[EL] Microsoft & the Tillman Act
Roberts, Brian E
roberts at utexas.edu
Thu Aug 23 11:22:00 PDT 2018
Microsoft has submitted an Advisory Opinion request (AO 2018-11<https://www.fec.gov/data/legal/advisory-opinions/2018-11/>) that effectively seeks an exemption from Tillman Act prohibitions of corporate contributions to federal candidates. Microsoft is asking that it be able to provide candidates (among other political actors) with an enhanced security package *at no charge* to help thwart misuse of its email applications by foreign actors (Russia is called out) seeking to disrupt US elections.

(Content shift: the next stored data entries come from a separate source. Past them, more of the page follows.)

Relaxed point defects in Ba3MgNb2O9 (P-3m1)

Each is one defect in a periodic cell, named by the atoms that it adds and removes. Nearby atoms may have rearranged, and its site needn't be the most stable one. Unless it was free, the lattice is the bulk crystal's, which may come from another functional.

One O vacancy (Ba18Mg6Nb12O53), relaxed in r2SCAN:
89
Lattice="-8.6772 -5.0098 0 8.6772 -5.0098 0 0 0 14.1999" pbc="T T T"
O -1.446 -7.515 0
O 1.437 -7.53 0.002
Ba -2.868 -5.01 0
O 0.01 -5.01 0
Ba 2.892 -5.01 0
O 5.775 -5.01 0
Ba 8.653 -5.01 0
O -4.329 -2.521 0.002
O -1.446 -2.505 0
Nb 0.01 -6.689 1.261
Nb -2.902 -1.679 1.261
Nb 2.892 -1.706 1.32
O -0.014 -8.303 2.322
O -1.402 -5.872 2.309
O 1.402 -5.886 2.32
O 4.383 -5.886 2.32
O -7.168 -5.827 2.272
O -4.402 -5.827 2.272
O 2.892 -3.359 2.282
O -2.878 -3.293 2.322
O -1.491 -0.862 2.309
Ba 2.892 -8.33 2.355
Ba -0.024 -3.358 2.362
Ba 5.809 -3.358 2.362
Mg -0.005 -10.015 3.544
Mg -2.887 -5.005 3.544
Mg 2.892 -5.03 3.553
Ba -0.004 -6.682 4.725
Ba -2.888 -1.672 4.725
O -2.903 -6.735 4.777
O 2.892 -6.729 4.798
O -7.187 -4.153 4.789
O -4.383 -4.153 4.789
O -1.4 -4.153 4.793
O 7.185 -4.153 4.793
O 1.404 -4.149 4.787
O 4.38 -4.149 4.787
O 0.01 -1.725 4.777
Ba 2.892 -1.673 4.763
Nb -5.785 -3.343 5.825
Nb 0.003 -3.341 5.83
Nb 5.782 -3.341 5.83
O -4.339 -7.51 7.095
O -1.446 -7.515 7.1
O 1.447 -7.52 7.104
O -5.785 -5.01 7.1
Ba -2.888 -5.01 7.1
O 0.006 -5.01 7.1
Ba 2.892 -5.01 7.1
O 5.778 -5.01 7.1
Ba 8.673 -5.01 7.1
O -4.339 -2.51 7.104
O -1.446 -2.505 7.1
O 1.447 -2.5 7.095
Nb -5.785 -6.677 8.375
Nb 0.003 -6.679 8.37
Nb 5.782 -6.679 8.37
O 0.01 -8.295 9.423
Ba 2.892 -8.347 9.437
O -7.187 -5.866 9.411
O -4.383 -5.866 9.411
O -1.4 -5.867 9.407
O 1.404 -5.871 9.412
O 4.38 -5.871 9.412
O 7.185 -5.867 9.407
O -2.903 -3.285 9.423
O 2.892 -3.29 9.402
Ba -2.888 -8.347 9.475
Ba -0.004 -3.338 9.475
Mg 2.892 -4.99 10.647
Mg -2.887 -5.014 10.656
Mg -0.005 -0.005 10.656
Ba -0.024 -6.662 11.838
Ba 5.809 -6.662 11.838
Ba 2.892 -1.69 11.845
O -1.491 -9.157 11.89
O -2.878 -6.727 11.878
O 2.892 -6.66 11.918
O -7.168 -4.192 11.928
O -4.402 -4.192 11.928
O -1.402 -4.147 11.89
O 1.402 -4.133 11.88
O 4.383 -4.133 11.88
O -0.014 -1.717 11.878
Nb -2.902 -8.341 12.939
Nb 2.892 -8.314 12.88
Nb 0.01 -3.331 12.939
O -4.329 -7.499 14.198
O 1.437 -2.489 14.198
Relaxed structures from a DFT study of gaseous In(O2CH); name: (formato)indium

They can include metastable forms and fragments. An ion may have rearranged or come apart. Learned potentials proposed many of the starting structures.

The cation of In(O2CH) (1 C, 1 H, 1 In and 2 O atoms, charge +1, doublet), relaxed in ωB97X-D3(BJ):
5
pbc="F F F"
In 0.792 1.783 -0.257
O 1.046 -0.357 0.026
C -0.214 -0.481 0.07
O -0.969 0.529 -0.048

Because this security enhancement would only be offered to a set of political actors, including candidates, and not the general public as part of some standard version update, it seemingly is something of unique value to a candidate and thus would constitute a corporate contribution.

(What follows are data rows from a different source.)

Relaxed structures: Li2Nb2Se3S

In Li2Nb2Se3S, every Nb atom was replaced by V or Ta. Each began in the structure of Li2Nb2Se3S, and the atoms and the lattice relaxed within its symmetry.

Li2Nb2Se3S (P3m1), relaxed in PBEsol (GPAW):
{"group": "P3m1", "cell": {"a": 3.436, "c": 13.392}, "sites": [["Li", "1b", "1/3", "2/3", 0.4898], ["Li", "1b", "1/3", "2/3", 0.9992], ["Nb", "1b", "1/3", "2/3", 0.2322], ["Nb", "1b", "1/3", "2/3", 0.7426], ["S", "1a", 0, 0, 0.1187], ["Se", "1a", 0, 0, 0.3572], ["Se", "1c", "2/3", "1/3", 0.6182], ["Se", "1c", "2/3", "1/3", 0.8668]]}

Li2V2Se3S (P3m1), relaxed in r2SCAN (GPAW):
{"group": "P3m1", "cell": {"a": 3.383, "c": 13.238}, "sites": [["Li", "1b", "1/3", "2/3", 0.0001], ["Li", "1b", "1/3", "2/3", 0.4906], ["S", "1a", 0, 0, 0.124], ["Se", "1a", 0, 0, 0.3505], ["Se", "1c", "2/3", "1/3", 0.6249], ["Se", "1c", "2/3", "1/3", 0.8603], ["V", "1b", "1/3", "2/3", 0.2315], ["V", "1b", "1/3", "2/3", 0.7427]]}

Li2Ta2Se3S (P3m1), relaxed in PBEsol (GPAW):
{"group": "P3m1", "cell": {"a": 3.425, "c": 13.44}, "sites": [["Li", "1b", "1/3", "2/3", 0.4897], ["Li", "1b", "1/3", "2/3", 0.9991], ["S", "1a", 0, 0, 0.1188], ["Se", "1a", 0, 0, 0.3573], ["Se", "1c", "2/3", "1/3", 0.618], ["Se", "1c", "2/3", "1/3", 0.867], ["Ta", "1b", "1/3", "2/3", 0.2323], ["Ta", "1b", "1/3", "2/3", 0.7426]]}

Li2V2Se3S (P3m1), held on the lattice of Li2Nb2Se3S, relaxed in PBEsol (GPAW):
{"group": "P3m1", "cell": {"a": 3.436, "c": 13.393}, "sites": [["Li", "1b", "1/3", "2/3", 0.0008], ["Li", "1b", "1/3", "2/3", 0.491], ["S", "1a", 0, 0, 0.1261], ["Se", "1a", 0, 0, 0.3478], ["Se", "1c", "2/3", "1/3", 0.6274], ["Se", "1c", "2/3", "1/3", 0.8579], ["V", "1b", "1/3", "2/3", 0.231], ["V", "1b", "1/3", "2/3", 0.7427]]}

Li2V2Se3S (P3m1), held on the lattice of Li2Nb2Se3S, relaxed in r2SCAN (GPAW):
{"group": "P3m1", "cell": {"a": 3.483, "c": 13.463}, "sites": [["Li", "1b", "1/3", "2/3", 0.0004], ["Li", "1b", "1/3", "2/3", 0.4914], ["S", "1a", 0, 0, 0.126], ["Se", "1a", 0, 0, 0.3482], ["Se", "1c", "2/3", "1/3", 0.6271], ["Se", "1c", "2/3", "1/3", 0.8576], ["V", "1b", "1/3", "2/3", 0.2315], ["V", "1b", "1/3", "2/3", 0.7425]]}

Relaxed crystal structures

Zr4CoCu (P4/mcc), relaxed in LDA:
{"group": "P4/mcc", "cell": {"a": 6.375, "c": 5.157}, "sites": [["Zr", "8m", 0.1555, 0.3288, 0], ["Co", "2a", 0, 0, 0.25], ["Cu", "2c", 0.5, 0.5, 0.25]]}

Zr5Ge2Sb2 (Cmce), relaxed in r2SCAN:
{"group": "Cmce", "cell": {"a": 14.25, "b": 7.388, "c": 7.316}, "sites": [["Zr", "4a", 0, 0, 0], ["Zr", "16g", 0.1272, 0.1627, 0.3338], ["Ge", "8f", 0, 0.1311, 0.6304], ["Sb", "8d", 0.2062, 0, 0]]}

Zr5Ge2Sb2 (Cmcm), relaxed in r2SCAN:
{"group": "Cmcm", "cell": {"a": 14.851, "b": 8.532, "c": 5.824}, "sites": [["Zr", "8e", 0.3398, 0, 0], ["Zr", "4c", 0, 0.2725, 0.25], ["Zr", "8g", 0.129, 0.8598, 0.25], ["Ge", "4a", 0, 0, 0], ["Ge", "4c", 0, 0.6043, 0.25], ["Sb", "8g", 0.3035, 0.6942, 0.25]]}

Zr3Ni5 (Cmcm), relaxed in r2SCAN:
{"group": "Cmcm", "cell": {"a": 8.246, "b": 6.401, "c": 8.944}, "sites": [["Zr", "4c", 0, 0.1507, 0.25], ["Zr", "8e", 0.2983, 0, 0], ["Ni", "4c", 0, 0.5503, 0.25], ["Ni", "8f", 0, 0.1749, 0.5575], ["Ni", "8g", 0.2146, 0.7955, 0.25]]}

Zr3TiAs4 (P3m1), relaxed in r2SCAN:
{"group": "P3m1", "cell": {"a": 3.788, "c": 12.675}, "sites": [["Zr", "1a", 0, 0, 0], ["Zr", "1a", 0, 0, 0.2725], ["Zr", "1b", "1/3", "2/3", 0.514], ["Ti", "1b", "1/3", "2/3", 0.7739], ["As", "1a", 0, 0, 0.6503], ["As", "1b", "1/3", "2/3", 0.136], ["As", "1c", "2/3", "1/3", 0.3931], ["As", "1c", "2/3", "1/3", 0.8774]]}

Zr3TiAs4 (Pm-3m), relaxed in r2SCAN:
{"group": "Pm-3m", "cell": {"a": 5.416}, "sites": [["Ti", "1a", 0, 0, 0], ["Zr", "3c", 0, 0.5, 0.5], ["As", "1b", 0.5, 0.5, 0.5], ["As", "3d", 0.5, 0, 0]]}
Relaxed crystal structures

TaRuB (P-62m), relaxed in r2SCAN:
{"group": "P-62m", "cell": {"a": 6.239, "c": 3.249}, "sites": [["Ta", "3g", 0.5873, 0, 0.5], ["Ru", "3f", 0.2456, 0, 0], ["B", "2c", "1/3", "2/3", 0], ["B", "1b", 0, 0, 0.5]]}

TaPdB (Cmcm), relaxed in r2SCAN:
{"group": "Cmcm", "cell": {"a": 3.371, "b": 14.19, "c": 3.102}, "sites": [["Ta", "4c", 0, 0.41, 0.25], ["Pd", "4c", 0, 0.1969, 0.25], ["B", "4c", 0, 0.0313, 0.25]]}

TaRhB (Cmcm), relaxed in r2SCAN:
{"group": "Cmcm", "cell": {"a": 3.357, "b": 14.195, "c": 3.07}, "sites": [["Ta", "4c", 0, 0.4071, 0.25], ["Rh", "4c", 0, 0.1934, 0.25], ["B", "4c", 0, 0.0325, 0.25]]}

TaPtB (Cmcm), relaxed in r2SCAN:
{"group": "Cmcm", "cell": {"a": 3.43, "b": 13.994, "c": 3.145}, "sites": [["Ta", "4c", 0, 0.4092, 0.25], ["Pt", "4c", 0, 0.1949, 0.25], ["B", "4c", 0, 0.0316, 0.25]]}

TaIrBe (Pnma), relaxed in PBEsol:
{"group": "Pnma", "cell": {"a": 6.052, "b": 3.636, "c": 7.164}, "sites": [["Ta", "4c", 0.0242, 0.25, 0.1823], ["Ir", "4c", 0.1616, 0.25, 0.5636], ["Be", "4c", 0.2785, 0.25, 0.874]]}

TaIrBe (P-62m), relaxed in r2SCAN:
{"group": "P-62m", "cell": {"a": 6.313, "c": 3.44}, "sites": [["Ta", "3f", 0.4185, 0, 0], ["Ir", "3g", 0.75, 0, 0.5], ["Be", "1a", 0, 0, 0], ["Be", "2d", "1/3", "2/3", 0.5]]}

Relaxed surfaces of Ti2AlN (P63/mmc)

Miller indices refer to the conventional cell with roughly a = 3.0 Å, c = 13.6 Å. A slab's termination, or an adsorbate's site, needn't be the most stable one. Unless it was free, the lattice is the bulk crystal's, which may come from another functional.

A (10-10) slab (6 Al, 6 N and 12 Ti atoms), relaxed in r2SCAN:
24
Lattice="2.9763 0 0 0 13.622 0 0 0 23.292" pbc="T T F"
Al 1.488 3.405 7.542
Ti 0 1.174 8.356
Ti 0 5.637 8.356
N 1.488 6.866 8.983
N 1.488 13.567 8.983
Ti 0 7.911 9.93
Ti 0 12.522 9.93
Al 0 3.405 10.009
Ti 1.488 1.179 10.79
Ti 1.488 5.632 10.79
Al 1.488 10.216 10.779
N 0 0 11.646
N 0 6.811 11.646
Al 1.488 3.405 12.513
Ti 1.488 7.99 12.502
Ti 1.488 12.443 12.502
Al 0 10.216 13.283
Ti 0 1.1 13.362
Ti 0 5.711 13.362
N 1.488 0.055 14.309
N 1.488 6.756 14.309
Ti 0 7.985 14.936
Ti 0 12.448 14.936
Al 1.488 10.216 15.75

A (10-10) slab with Cl added as an adsorbate (12 Al, 1 Cl, 12 N and 24 Ti atoms), relaxed in r2SCAN with the first 32 atoms held:
49
Lattice="5.9527 0 0 0 13.622 0 0 0 23.292" pbc="T T F"
Al 1.488 3.405 6.292
Al 4.465 3.405 6.292
Ti 0 1.174 7.106
Ti 2.976 1.174 7.106
Ti 0 5.637 7.106
Ti 2.976 5.637 7.106
N 1.488 6.866 7.733
N 4.465 6.866 7.733
N 1.488 13.567 7.733
N 4.465 13.567 7.733
Ti 0 7.911 8.68
Ti 2.976 7.911 8.68
Ti 0 12.522 8.68
Ti 2.976 12.522 8.68
Al 0 3.405 8.759
Al 2.976 3.405 8.759
Ti 1.488 1.179 9.54
Ti 4.465 1.179 9.54
Ti 1.488 5.632 9.54
Ti 4.465 5.632 9.54
Al 1.488 10.216 9.529
Al 4.465 10.216 9.529
N 0 0 10.396
N 2.976 0 10.396
N 0 6.811 10.396
N 2.976 6.811 10.396
Al 1.488 3.405 11.263
Al 4.465 3.405 11.263
Ti 1.488 7.99 11.252
Ti 4.465 7.99 11.252
Ti 1.488 12.443 11.252
Ti 4.465 12.443 11.252
Al 0.004 10.203 12.012
Al 2.972 10.203 12.012
Ti 0 1.117 12.104
Ti 2.976 1.117 12.104
Ti 0.002 5.7 12.1
Ti 2.974 5.7 12.1
N 1.488 6.726 13.012
N 4.465 6.759 13.038
N 1.488 0.084 13.054
N 4.465 0.085 13.052
Ti 2.991 7.949 13.719
Ti 5.938 7.949 13.719
Ti 2.985 12.478 13.669
Ti 5.944 12.478 13.669
Al 4.465 10.239 14.435
Al 1.488 10.366 14.396
Cl 1.488 8.317 15.724

A (10-10) slab with Cl added as an adsorbate (12 Al, 1 Cl, 12 N and 24 Ti atoms), relaxed in r2SCAN with the first 32 atoms held:
49
Lattice="5.9527 0 0 0 13.622 0 0 0 23.292" pbc="T T F"
Al 1.488 3.405 6.292
Al 4.465 3.405 6.292
Ti 0 1.174 7.106
Ti 2.976 1.174 7.106
Ti 0 5.637 7.106
Ti 2.976 5.637 7.106
N 1.488 6.866 7.733
N 4.465 6.866 7.733
N 1.488 13.567 7.733
N 4.465 13.567 7.733
Ti 0 7.911 8.68
Ti 2.976 7.911 8.68
Ti 0 12.522 8.68
Ti 2.976 12.522 8.68
Al 0 3.405 8.759
Al 2.976 3.405 8.759
Ti 1.488 1.179 9.54
Ti 4.465 1.179 9.54
Ti 1.488 5.632 9.54
Ti 4.465 5.632 9.54
Al 1.488 10.216 9.529
Al 4.465 10.216 9.529
N 0 0 10.396
N 2.976 0 10.396
N 0 6.811 10.396
N 2.976 6.811 10.396
Al 1.488 3.405 11.263
Al 4.465 3.405 11.263
Ti 1.488 7.99 11.252
Ti 4.465 7.99 11.252
Ti 1.488 12.443 11.252
Ti 4.465 12.443 11.252
Al 0 10.187 12.033
Al 2.976 10.218 11.994
Ti 0 1.12 12.105
Ti 2.976 1.122 12.103
Ti 0 5.706 12.1
Ti 2.976 5.695 12.098
N 1.488 0.073 13.043
N 4.465 0.073 13.043
N 1.491 6.768 13.017
N 4.462 6.768 13.017
Ti 2.976 7.964 13.688
Ti 0 12.478 13.678
Ti 2.976 12.468 13.663
Ti 0 7.838 13.938
Al 1.501 10.245 14.412
Al 4.452 10.245 14.412
Cl 0 7.038 16.049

Presumably the FEC will fall over backwards trying to make this work, but can it manage the AO language carefully enough to avoid other corporations exploiting the exception for less noble reasons than offered by Microsoft - election integrity? It's worth noting that Microsoft also points to its own reputation being at stake if/when its applications are used to undermine US elections, so this is not an entirely altruistic gesture on its part.
With the Supreme Court already on record as unwilling to extend MCFL-like exemptions to corporate contributions (Beaumont v. FEC), what's the likelihood that 1) the FERC issues a favorable AO, 2) someone would challenge a favorable AO, and 3) that it would be upheld by the Court?